Question

Differentials Problem... Possibly solvable with Laplace Transforms?
y''-y=1/(1+e^(t))

Answer 1

I also have y(0)=0 and y'(0)=1+ln(2)

Answer 2

which is what makes me think it's a laplace problem.

Answer 3

it's just that this part here:
1/(1+e^(t))
isn't in my table of transforms.

Answer 4

clearly that's the tricky part here

Answer 5

that and also the y'(0)=1+ln(2), which makes me think those two parts were just made for each other.

Answer 6

well there is always variation of parameters I guess

Answer 7

\[y''-y=0\implies y_c=c_1e^t+c_2e^{-t}\]then you need the wronskinan...
that should work, right?

Answer 8

i have no idea about wronskians. we completely skipped that section in class.

Answer 9

well then I guess I'm not using the method they wanted you to use...

Answer 10

the formula for the wronskian is\[W=\left|\begin{matrix}y_1&y_2\\y_1'&y_2'\end{matrix}\right|\]here's a link on the technique:
http://tutorial.math.lamar.edu/Classes/DE/VariationofParameters.aspx

Answer 11

do you use the same y1 and y2 as you would for variation of parameters?

Answer 12

and would those be y1=sint and y2=cost?

Answer 13

no, there are two real roots to the characteristic equation, so the solution is as I wrote above.
y1=e^t
y2=e^(-t)

Answer 14

I love this site!

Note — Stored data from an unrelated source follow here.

Simulation summary

When MnNb₄N₅ in Cm, monoclinic is calculated with DFT (r2SCAN), the maximum on-site magnetic moment is 3.36 μ_B, the μ0M is 0.00 T, the abs(P(EF)) is 0.0 % and the energy advantage of parallel spin alignment over the best alternative arrangement is -69 meV per magnetic atom.
When huntite-type LaFe₃(BO₃)₄ is calculated with DFT-PBE, the magnetization M is 0.00 Bohr magnetons per atom.
When Ag₂PbSiS₄ in I4̄2m, tetragonal is calculated with r2SCAN+rVV10, the ΔHf is -0.53 eV atom⁻¹.
We ran r2SCAN+U on Ni₁₀Si₃O₁₆ in R3̄m, rhombohedral and found that its bulk modulus B is 208 GPa.
We ran DFT (r2SCAN) on LaRu2Ge2 in I4/mmm and found that its bulk modulus B is 124 GPa.
When ThCrSi in P4/nmm is calculated with DFT-PBE, the volume per atom is 20.3 Å³ per atom.
We ran r2SCAN+U on NaMn₄O₈ in P4₂/m, tetragonal (remark: the magnetic order is undecided) and found that its maximum on-site magnetic moment is 3.26 μ_B, its μ0M is 0.00 T and its energy advantage of parallel spin alignment over the best alternative arrangement is -20 meV per magnetic atom.
When Cs₂MnF₄ in I4/mmm, tetragonal is calculated with r2SCAN+U, the D_calc is 4.77 g/cm³ and the energy above the convex hull of competing phases is -14 meV/atom.
When scheelite-type TlTcO₄ is calculated with DD-r2SCANH with spin-orbit coupling, the difference between the lowest direct and fundamental band gaps (E_dir − Eg) in DD-r2SCANH is 0.08 eV.
We ran an optimally tuned hybrid (PBE-based) on Sr₂Sn(OH)₈ in P2₁/c, monoclinic and found that its tuned SR EXX fraction is 35.5 % and its position variance ⟨r²⟩ − ⟨r⟩² of the tuning Wannier function is 1.00 Å².
When Ti3B8P6 in P-3m1 is calculated with DFT-PBE, the ΔHf is -0.59 eV atom⁻¹.
We ran hybrid DFT (HSE06) on CsCd₂Zn₂Sb₃ in P6₃/mmc, hexagonal and found that its computed minimum vertical gap between the valence and conduction bands is 0.67 eV.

Thank you so much for your help <3
I took the variation of parameters route and got y"-y=v1'e^t-v2'e^(-t)
Solved for v1'e^t=-v2'e^(-t)
Plugged back into original problem
-2v2'e^(-t)=1/(1+e^t)
And ran into that horrible thing again on the right hand side :(

Answer 15

but you didn't use the right formula for variation of parameters\the particular is #38 on this chart
what they call f(t) is what is on the right side, so in your case it's f(t)1/(1+e^(t))
the integrals after multiplying that by y1 and y2 and dividing by the wronskian should hopefully be doable.
just make sure you use the formula correctly and it should work out
You're welcome, and good night :)